31st January 2020, Totally Wicked Stadium, St Helens, England; Betfred Super League, Saint Helens v Salford Red Devils : Alex Walmsley (8) of St Helens scores a try and celebrates

Much was made of the changes to the play the ball laws ahead of the new season, only for fans to be left frustrated by seemingly little change in the games themselves.

In this week’s Last Tackle podcast, former Super League referee Ian Smith suggests that referees are reluctant to thoroughly enforce the new laws, due to the insistence that a scrum should be awarded as a result – rather than the traditional penalty.

If it was enforced for every incorrect play the ball as per the revised law, we could be looking at an extra 25 scrums per game on average.

We sat down with St Helens and England prop Alex Walmsley to ask how the players are told about the new laws and how they adapt.

He said: “I think they address the clubs and the coaches with the rule changes first, and then we’ve had referees come in when we’ve done sessions as a squad.

“They’ve come in and refereed our training sessions, probably to give themselves practice, as well as us.

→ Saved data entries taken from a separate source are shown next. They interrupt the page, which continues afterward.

Computed properties of AuGeTaO5 (C2/c)

This crystal was built from AgGeTaO5 (C2/c) by replacing Ag by Au.

We optimised the atoms and lattice with plane-wave r2SCAN in our DFT code, keeping the symmetry. We then ran the hybrid HSE06 (our DFT code) and the hybrid DSH+SOC (our DFT code) on the result. For comparison we relaxed it with PBEsol (our DFT code).

Computing times, on virtual CPUs of a shared AMD EPYC server
Method | k-points | One run
r2SCAN (our DFT code) | 5×5×4 | 91 s on 1 CPU
PBEsol (our DFT code) | 5×5×4 | 47 s on 1 CPU
r2SCAN+D3(BJ)-ATM (our DFT code) | 5×5×4 | 45 s on 1 CPU
v2-sregTM (VASP) | 5×5×4 | not given
HSE06 (our DFT code) | 3×3×2 | 64 s on 1 CPU
DSH+SOC (our DFT code) | 3×3×2 | 3.4 min on 4 CPUs
HSE06+BSE (VASP) | 5×5×4 | not given
One run is the wall time to compute the 16-atom cell from scratch, at fixed geometry with those k-points, plus any analysis of its bands, orbitals and charges, which differs between methods. One run of DSH+SOC (our DFT code) leaves out the run for its permittivity. The time of a method with +BSE in its name includes its semilocal bands and screening, but not the run whose gap it borrows.

A machine-learned potential finds that this structure, once disturbed, distorts and gains at least 34 meV per atom. DSH is the doubly screened hybrid on PBE, with full exact exchange at short range, a share 1/ε∞ at long range, and a range that follows from the valence electrons' density. By the cell's electronic permittivity in r2SCAN, 1/ε∞ is 21.5%.

Monoclinic, C2/c (No. 15), with a = 7.360 Å, b = 8.814 Å, c = 7.690 Å, β = 117.8°
O 4e (0, 0.065, 3/4), 8f (0.058, 0.208, 0.103), 8f (0.300, 0.045, 0.617)
Ge 4e (0, 0.328, 1/4)
Au 4e (0, 0.684, 1/4)
Ta 4a (0, 0, 0)

Ta has 6 O at 1.96 to 2.01 Å; Ge has 4 O at 1.74 to 1.75 Å; Au has 3 O at 2.21 to 2.42 Å.

At 0 K, r2SCAN finds it unstable, with imaginary vibration at the zone centre (down to 128i cm⁻¹).

Band gap (eV): r2SCAN gives 1.70, HSE06 gives 2.86, PBEsol gives 1.55, DSH+SOC gives 3.70
Formation energy (eV/atom): r2SCAN gives −1.847, PBEsol gives −1.695
Volume per atom (Å³): r2SCAN gives 13.79, PBEsol gives 13.95
Harmonic-mean electron mass (m_e): r2SCAN gives 0.571, PBEsol gives 0.628
Harmonic-mean hole mass (m_e): r2SCAN gives 3.64
Mean electronic permittivity: r2SCAN gives 4.66, PBEsol gives 5.30
Highest TO phonon at Γ (cm⁻¹): r2SCAN gives 928, PBEsol gives 907

In r2SCAN the gap is indirect; the valence edge is mainly Au d and O p. Excitons were added by the Bethe-Salpeter equation (HSE06+BSE, in VASP), on r2SCAN bands moved rigidly to the gap of HSE06. In tests, such excitons' binding energies lay 10 to 90% above those of published calculations. The ions are held still. In a polar crystal their screening weakens the real binding, at times severalfold if it is well under 1 eV. HSE06's gap is often 1 to 3 eV too narrow in a wide-gap crystal, and about 1 eV in a thin film, which puts the excitons too low by as much, and an index up to 15% too high. In HSE06+BSE, the lowest direct exciton's binding energy is 0.65 eV and the lowest bright exciton's energy is 2.54 eV. The binding energy counts from the smallest direct gap, and that exciton is dark or weak.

“They explain the rules there as well, so we are well informed as players, and I think it’s just going to be a bit of a teething process for us as players learning the new interpretations.

“It’s part of the game where the fans have been frustrated and wanted it to be cleared up one way or another.

“There was a lot of grey areas, and there still is a bit, but I’m sure as the weeks go by, we as players will get accustomed to what’s expected of us.

“I don’t think you can instantly just change the way you play the ball, it’s something you’re going to have to do over a period of time.

“Obviously it’s an area where they wanted to change, and it’s up to us as players to respond to that.”

Another topic covered by Ian Smith in the podcast was the dual-referee system which is employed by the NRL.

However, he has doubts over that system due to the lack of authority that promotes, and means referees are too busy communicating with each other rather than players.

The main benefits of having two referees is to clear up the ruck, and establish just what has happened when the ball comes loose in a carry.

On that, Walmsley added: “It’s hard because there can be that many people involved in a tackle sometimes we might expect too much of the referees to get every single decision right.

“They are human at the end of the day and they cop a lot of flack which is part of the position they’re in, they’re not going to get every single decision right.

“Obviously as players we hope for the right decisions to come across but if you’re not going to get them there’s always responsibility on the ball carrier to keep control of the ball.

“If you’re fully in control of the ball and you stop people from stripping it whether it’s illegal or not you’ll give the referees less decisions to make anyway.

“It can be frustrating when the decisions are wrong but I don’t think we can kid ourselves and expect the referees to get every single decision right, there’s obviously a responsibility on the players there as well.”